Here are the session titles and flow of the course:
- Course introduction, including self-introductions and establishment of online relationships and familiarization with the Blackboard Learning System™ and the syllabus.
- Bench Marking and Stretching: participants prepare and share statements of their current understandings and practices related to the sacramental presidency and of what formative experiences shaped them. They also identify and interact with their denomination’s normative sources, and move further into course readings.
- Iconography and the Eucharist: participants engage iconic art from the ancient and ecumenical church and explore it as a venue for deepening their sense of biblical and liturgical connections in appreciating the Eucharistic action. Students begin to sketch their understanding of how the presider can be understood as an icon of Christ and of how the whole assembly is an icon of the Trinity.
- Sacramental Leadership and Communal Liturgical Prayer: participants explore pastoral relationships and how liturgical prayer and full engagement of body gestures, vestments, and attentiveness informs the larger context of congregational prayer, life and witness. This includes interviews of members of their congregation relative to how they experience services of Word and Table.

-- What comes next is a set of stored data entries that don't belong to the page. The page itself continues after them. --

First-principles data

compound  symmetry  system  lab value  theory  remark  calculated energy band gap [eV]
4H-silicon carbide  P6<sub>3</sub>mc, hexagonal  [1-100] axis strained uniaxially by +1.6%  unstrained SiC (4H, P63mc): band gap = 3.23 eV (indirect)  GW (G0W0@PBE)  -  2.99
AgInO<sub>3</sub>  R3m, rhombohedral  fixed CuInO<sub>3</sub> cell  -  GGA-PBEsol  -  0.00
MnCo<sub>3</sub>Pt<sub>2</sub>Pd<sub>2</sub>  Pmmm, orthorhombic  -  -  DFT-LDA  -  0.00
Cs<sub>3</sub>ZnCl<sub>5</sub>  I4/mcm, tetragonal  fixed Rb<sub>3</sub>ZnCl<sub>5</sub> cell  -  DFT-LDA  -  4.53
GeSiN<sub>2</sub>O  P2<sub>1</sub>, monoclinic  (001) biaxial strain, ε<sub>∥</sub> = +2.4%, ε<sub>⊥</sub> = 0  -  DFT-LDA  -  3.48
Th<sub>3</sub>Ge<sub>2</sub>  P4/mbm, tetragonal  -0.75% equibiaxial strain in (001)  -  GGA-PBEsol  -  0.00
LaYAl<sub>2</sub>O<sub>6</sub>  I-42m, tetragonal  [110] axis strained uniaxially by +2.4%  -  PBE0@PBE  -  6.16
InAl<sub>2</sub>Sb<sub>3</sub>  P3m1, trigonal  pressurized to 1.5 GPa  -  r²SCAN  -  1.21
Ga5Al3S8  P3m1  on the lattice of Ga5Al3Se8  -  r²SCAN  -  1.45
ZrNb<sub>4</sub>AlN<sub>6</sub>  P3m1, trigonal  -  -  GGA-PBE  -  0.00
CaZnO<sub>2</sub>  P-4m2, tetragonal  -1.5% equibiaxial strain in (001)  -  PBE0@PBE  -  3.88
Al2O3  R3m  +1.5% biaxial strain in the (0001) plane  unstrained Al2O3 (α, R-3c): band gap = 8.8 eV (300 K)  HSE06@PBE  -  5.76
scheelite lanthanum niobate  -  -  LaNbO4 (monoclinic fergusonite, C2/c): band gap = 4.35 eV (powder, UV-vis diffuse reflectance)  r2SCANh  doubtful: the step to a band edge, which was taken from another method's bands, may not hold here  5.50
LiBa<sub>3</sub>N  P6<sub>3</sub>/mmc, hexagonal  -  -  HSE  -  0.00
ScGeSbTe<sub>4</sub>  Cmme, orthorhombic  -  -  GGA-PBEsol  -  0.00
HfZrTi<sub>2</sub>O<sub>8</sub>  Imm2, orthorhombic  -  -  r2SCANh  -  3.65
MgGe2PbO5  P3m1  -  -  DFT-LDA  doubtful: the gap is so narrow that the bands may be crossed or inverted  0.04
Ga<sub>2</sub>TeSe  P-3m1, trigonal  [1-100] axis strained uniaxially by -1.5%  GaTe0.5Se0.5 (alloy, monoclinic, C2/m): band gap = 1.8 eV (nanostructure, photoluminescence)  PBE0  -  1.76
Co<sub>2</sub>NiCu  Imm2, orthorhombic  +1.2% [100]/[010] shear strain  -  r²SCAN  -  0.00
zinc blende aluminum antimonide  -  fixed GaSb cell  unstrained AlSb (F-43m): band gap = 1.6 eV (300 K)  GGA-PBE  -  1.26
MnMoN<sub>2</sub>  P6<sub>3</sub>/mmc, hexagonal  -  -  HSE  -  0.00
ScAlN<sub>2</sub>  P3m1, trigonal  -  -  HSE  -  4.35
HZO  P-4m2, tetragonal  -  -  GW (G0W0@PBE)  -  5.92
Sc2AlB3N6  P3m1  on the lattice of Ga2AlB3N6  -  r2SCAN+D3(BJ)  -  0.00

- Actions that Pray: here participants move to deeper integration of their reading, listening, reflection and interaction with each other around issues of liturgical prayer. Participants hone their sense of the communal action of the church in the Sacrament and their role as presiders. In a sense, the course culminates in this session as participants make and share a digital video of themselves presiding (or assisting) at the table. Each receives feedback based on the observations of the instructor and their peers.
- Imagining and Implementing “Best Practices”: in the final integrative session students reflect on and share what they have learned and how they intend to enact it in their ongoing presidential practice in their setting. Each, using the medium of their choice, makes a presentation of how they imagine and intend to grow into a stronger presidential or assisting role in their ministry setting.
In recent years I have been increasingly drawn to the ministry of forming pastors and priests in their vocation of leading the assembly in sacramental prayer. I have led a number of half-day and day long "lab" type events. While I delighted doing those practicums, I love teaching in this more extended conversation with students.
In the two courses I have had the pleasure of working with learners from a variety of settings and stages in their lives. So far I have worked with seminary students, students in graduate programs, seasoned clergy in large and small membership churches, and pastors who lead with quite different assumptions about worship, particularly in matters of style. I even had a few laity in the first course because they wanted to dig deeper and explore what it means to be an "assisting minister."
So far, the level of participation has been high, which is essential for an online course. Much of the “teaching” function happens in the peer relationships over the weeks of the course. It is almost as much fun as being a pastor serving a local congregation!